This is the book I needed when Jeff died. Not a ‘how to grieve’ handbook. A novel that tells it exactly like it is, and takes us so deeply into the visceral reality of loss that anyone who’s experienced it will recognize their own heart, bleeding across the pages.
We don’t talk about grief enough. When you lose someone unexpectedly, you’re woefully unprepared. Loss is a minefield of taboos, whether it’s the quiet sense of desperation and temptation not to go on, or the nervous hope of moving forward—trusting your heart with someone new.
Having blasted the story out into both hemispheres of the world, I moved into a new and unexpected psychological phase, and a challenging chapter in my writing career: ‘survivor guilt.’ The more strongly the novel performed, and the higher its accolades, the more aware I became that my suddenly-galloping career was a direct result of my husband having died. This book wouldn’t exist were he still alive. I wouldn’t have had the experience to have written something so deeply personal on this universal topic.
Of course, it has been readers who have rescued me.
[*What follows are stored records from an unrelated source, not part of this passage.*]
Task: estimate the rev-vdW-DF2 result for solid Cu(C7H10)(tfac) (C7H10 has SMILES C=C(C)C#CCC) (molecular crystal, space group P-1, 2 formula units per primitive cell) (remark: this method missed its lab check on differences between like compounds; melting and decomposition are ignored; this method overstates metal-organics' vapor pressures, on average over tenfold; this functional's sublimation energies depend on the pseudopotentials).
Answer: log₁₀(P_sat/Pa) at 25 °C -1.8, log₁₀(P_sat/Pa) at 50 °C -0.2, log₁₀(P_sat/Pa) at 100 °C 2.2, log₁₀(P_sat/Pa) at 150 °C 4.1 and T_sub(P_vap = 1 Torr) 371 K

First-principles data

orthorhombic Ca3Cu4 (space group Cmcm, #63)
functional: DFT-r2SCAN
interband ε2 (0.5 eV): 100
interband ε2 (0.75 eV): 55
interband ε2 (1 eV): 40
interband ε2 (1.25 eV): 27
interband ε2 (1.5 eV): 16
interband ε2 (2 eV): 9.0

rhombohedral AuC2Hf4N (space group R-3m, #166)
functional: DFT-r2SCAN
absorption of a small sphere in water (400 to 700 nm): 21 μm²/μm³
absorption of a small sphere in water (700 to 1350 nm): 6.2 μm²/μm³

tetragonal AsLaNiPdSb (space group P4/nmm, #129), Sb-121 Moessbauer spectrometry
functional: DFT-r2SCAN
isomer shift against InSb (Sb): 0.15 mm/s
quadrupole coupling (Sb): 8.98 mm/s
field gradient Vzz (Sb): -20.5 ×10²¹ V/m²
field gradient's asymmetry (Sb): 0.00

hexagonal Cu5Mg (space group P-62m, #189)
functional: DFT-r2SCAN
resistivity times mean free path along worst axis: 8.97 ×10⁻¹⁶ Ω m²

Mg3PdIn (space group C2/m)
functional: DFT-r2SCAN
absorption of a small sphere in water (400 to 700 nm): 13 μm²/μm³
absorption of a small sphere in water (700 to 1350 nm): 4.5 μm²/μm³

orthorhombic Rh2TiV (space group Amm2, #38)
functional: DFT-r2SCAN
states at the Fermi level per eV per atom of its element (Ti 3d): 0.58
states at the Fermi level per eV per atom of its element (V 3d): 0.74
states at the Fermi level per eV per atom of its element (Rh 4d): 0.22

monoclinic PSiZn (space group C2/m, #12)
functional: DFT-r2SCAN
volume: 19.1 Å³/atom

orthorhombic AuGa2Sc (space group Cmcm, #63)
functional: DFT-r2SCAN
absorption of a small sphere in water (400 to 700 nm): 11 μm²/μm³
absorption of a small sphere in water (700 to 1350 nm): 4.2 μm²/μm³

rhombohedral P2RaTh (space group R-3m, #166)
functional: DFT-HSE06
computed least direct gap: 1.00 eV
computed band gap with spin-orbit coupling: 0.75 eV
computed least direct gap with spin-orbit coupling: 0.79 eV

orthorhombic NiO9P2TiZn (space group Pnma, #62)
functional: r2SCAN+U
electrons per atom (filled shells, Zn 3d): 10
band centre from the valence band top (filled shells, Zn 3d): -5.09 eV
electrons per atom (filled shells, Ni 3d): 8.2
band centre from the valence band top (filled shells, Ni 3d): -2.14 eV
electrons per atom (filled shells, Ti 3d): 1.9
band centre from the valence band top (filled shells, Ti 3d): -3.56 eV

C36 Co2Ta
functional: DFT-r2SCAN
states at the Fermi level per eV per atom of its element (Ta 5d): 1.49
states at the Fermi level per eV per atom of its element (Co 3d): 0.96

cubic LaO12Pd7 (space group Im-3, #204)
functional: DFT-r2SCAN
magnetisation: 0.053 T
spin polarisation at Fermi level: 46 %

The woman in Michigan who wrote to tell me how much the story meant to her, because her dad died when she was 12. The sister of a new widow in Perth, Australia, who said the book helped her navigate her sibling’s loss. The distressed mom whose husband died only a few months prior, who said picking up the book had helped her feel less ‘othered’ and alone.
Writing The Last Love Note helped me exhale devastation and inhale hope. It allowed me to take the love of my life and immortalize the strength of it between the covers. It helped open a conversation that I hope will leave a legacy of enhanced communication as we walk each other down one of the most thorny and terrifying human pathways.
Most of all though, it let me leave an extended, humorous, hopeful, heart-wrenching and ultimately heart-warming ‘last love note’ for my incredible husband, who once asked me why I write. He never imagined his own death, and the way it razed our existence, would become the catalyst. Or that this book would be the vehicle through which I would rebuild.